Maybe. It would kind of depend on the situation. Ultimately, what this comes down to is the existence of a closed release, and how closed is too closed. In general, our rule of thumb is if there exists a member of the general public that can access the game, then it's kosher, however, I don't think it's necessarily reasonable to argue that the gaming press are members of the general public. Although review copies do technically exist in the wild weeks before release for pretty much every game in existence, I don't think it's reasonable to call that a perfect loophole for every game ever.
I'm going to work through two recent examples: the Dark Souls 3 streamer release, and the Overwatch closed beta, which was not technically limited to streamers.
The Dark Souls 3 early release was available only to popular streamers. In general, when game companies give out copies like this to particular people in exchange for a review, or for free publicity, it is referred to as a press copy. And in this case, the release was limited to popular streamers only. In this particular case, I would say that questions about the game should wait until the game is released to the general public in any region. This is what happened anyway, so there wasn't really an issue.

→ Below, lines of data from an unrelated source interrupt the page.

N 1.564 3.78 -6.003
N 4.934 3.78 -6.002
N 6.48 -4.805 -5.95
N 4.956 -1.79 -5.931
N -0.058 0.817 -5.867
N 6.555 0.817 -5.867
Zn 3.249 -0.874 -5.365
Zn 1.61 1.87 -5.361
Zn 4.887 1.871 -5.362
W 0.031 4.661 -5.356
Zn 3.249 4.707 -5.357
W 6.468 4.661 -5.356
Zn 4.901 -3.714 -5.303
Zn -1.656 1.893 -5.266
Zn -3.247 4.677 -5.331
N 3.249 -0.842 -3.32
N 1.706 1.799 -3.321
N -1.654 1.974 -3.263
W 3.249 0.924 -2.693
Zn -0.023 0.954 -2.677

One interstitial W atom (N32W9Zn24, charge +6), loosely relaxed in r2SCAN+rVV10:
65
Lattice="6.4954 5.6175 -5.2932 6.4954 -5.6175 -5.2932 -6.4954 5.6175 -5.2932" pbc="T T T"
N 6.525 4.711 -13.967
Zn 4.873 3.71 -13.608
Zn 8.115 3.753 -13.195
Zn 3.252 4.818 -11.713
N 3.233 6.775 -11.483
N 9.728 0.982 -11.389
N 6.619 0.762 -11.254
N 3.238 0.972 -11.321
N 7.955 3.816 -11.188
N 1.52 9.43 -11.181
N 1.752 3.698 -10.911
N 4.72 3.7 -10.89
Zn 1.454 1.61 -10.773
Zn 5.022 1.631 -10.782
Zn 8.116 1.915 -10.606
Zn 1.607 7.519 -10.566
W 0.036 4.659 -10.549
W 6.433 4.663 -10.545
W -0.012 10.276 -10.549
W 3.23 3.292 -9.654
N 6.443 -0.906 -8.672
N 1.839 1.975 -8.67
N 4.628 1.978 -8.667
N -0.082 4.714 -8.719
N 6.55 4.715 -8.715
N -1.679 1.936 -8.605
N 8.145 1.937 -8.605
N 3.238 -0.824 -8.538
N 9.729 -0.762 -8.49
N 3.226 4.686 -8.526
N -1.704 7.421 -8.54
N 1.736 7.471 -8.549
Zn 8.084 -1.904 -8.269
W 9.729 1.126 -8.047
Zn 0.032 6.592 -7.967
Zn 4.854 -1.865 -7.901
Zn -0.116 0.927 -7.907
W 3.234 0.89 -7.894
Zn 6.579 0.933 -7.912
Zn -1.693 3.811 -7.898
Zn 8.16 3.809 -7.896
W -3.261 6.569 -7.924
W 3.233 6.575 -7.94
Zn 1.255 3.682 -7.721
Zn 5.209 3.686 -7.718
N 3.235 0.898 -6.065
N 6.344 -4.855 -5.962
N 5.009 -1.804 -5.893
N -0.059 0.786 -5.905
N 6.525 0.782 -5.907
N -1.545 3.813 -5.89
N 1.534 3.711 -5.806
N 4.934 3.713 -5.802
Zn 3.231 4.671 -5.36
Zn 4.846 -3.706 -5.311
Zn 3.233 -0.995 -5.271
Zn 1.597 1.773 -5.271
Zn 4.875 1.77 -5.273
Zn -1.641 1.905 -5.27
Zn -3.259 4.653 -5.262
W -0.013 4.657 -5.254
N 3.233 -0.782 -3.268
N -1.764 1.852 -3.256
N 1.679 1.808 -3.245
Zn -0.058 0.978 -2.675

One interstitial W atom (N32W9Zn24, charge +5, atomic moments summing to 0.9 μB), loosely relaxed in r2SCAN+rVV10:
65
Lattice="6.4954 5.6175 -5.2932 6.4954 -5.6175 -5.2932 -6.4954 5.6175 -5.2932" pbc="T T T"
N 6.52 4.708 -13.965
Zn 4.877 3.727 -13.491
Zn 8.115 3.748 -13.199
Zn 3.239 4.825 -11.634
N 3.231 6.775 -11.477
N 9.727 0.978 -11.398
N 6.618 0.753 -11.262
N 3.232 0.99 -11.31
N 7.959 3.805 -11.195
N 1.524 9.436 -11.182
N 1.714 3.708 -10.975
N 4.753 3.708 -10.963
Zn 1.424 1.688 -10.821
Zn 5.04 1.684 -10.822
Zn 8.116 1.907 -10.607
W 0.039 4.657 -10.563
W 6.429 4.657 -10.561
Zn 1.596 7.52 -10.584
W -0.014 10.273 -10.544
W 3.234 3.225 -9.563
N 6.452 -0.91 -8.671
N 1.79 1.935 -8.669
N 4.678 1.938 -8.669
N -0.072 4.705 -8.726
N 6.541 4.705 -8.724
N -1.683 1.93 -8.607
N 8.153 1.932 -8.608
N 1.734 7.461 -8.56
N 3.238 -0.823 -8.532
N 9.73 -0.759 -8.501
N 3.234 4.672 -8.492
N -1.708 7.435 -8.529
Zn 8.088 -1.896 -8.179
W 9.73 1.113 -8.045
Zn 0.028 6.582 -7.979
Zn 4.858 -1.869 -7.906
W 3.235 0.892 -7.886
Zn -0.065 0.96 -7.94
Zn 6.536 0.962 -7.942
Zn -1.688 3.806 -7.903
Zn 8.157 3.806 -7.902
W -3.261 6.573 -7.915
W 3.233 6.57 -7.945
Zn 1.27 3.691 -7.727
Zn 5.197 3.696 -7.723
N 3.234 0.907 -6.055
N 6.343 -4.863 -5.969
N 5.002 -1.812 -5.9
N -0.056 0.787 -5.921
N 6.519 0.787 -5.923
N -1.546 3.817 -5.889
N 1.535 3.707 -5.808
N 4.937 3.711 -5.804
Zn 4.843 -3.711 -5.313
Zn 3.232 -0.994 -5.273
Zn 1.587 1.769 -5.262
Zn 4.879 1.773 -5.261
Zn -1.631 1.902 -5.289
Zn -3.257 4.675 -5.263
W -0.007 4.652 -5.251
Zn 3.234 4.663 -5.331
N 3.235 -0.777 -3.262
N -1.764 1.845 -3.266
N 1.68 1.814 -3.237
Zn -0.059 0.965 -2.686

The Overwatch closed beta, on the other hand, was different. That ran on a lottery system, where anyone who signed up was eligible to receive an invitation to the closed beta. It was not open only to a limited group (well, I guess it was open only to those who had a Battle.Net account, and indicated they were interested in being invited to the beta), so in this sense, that was open to the public, and questions should be allowed. Again, though, the game is released now, and to my knowledge, no questions were asked during the closed beta.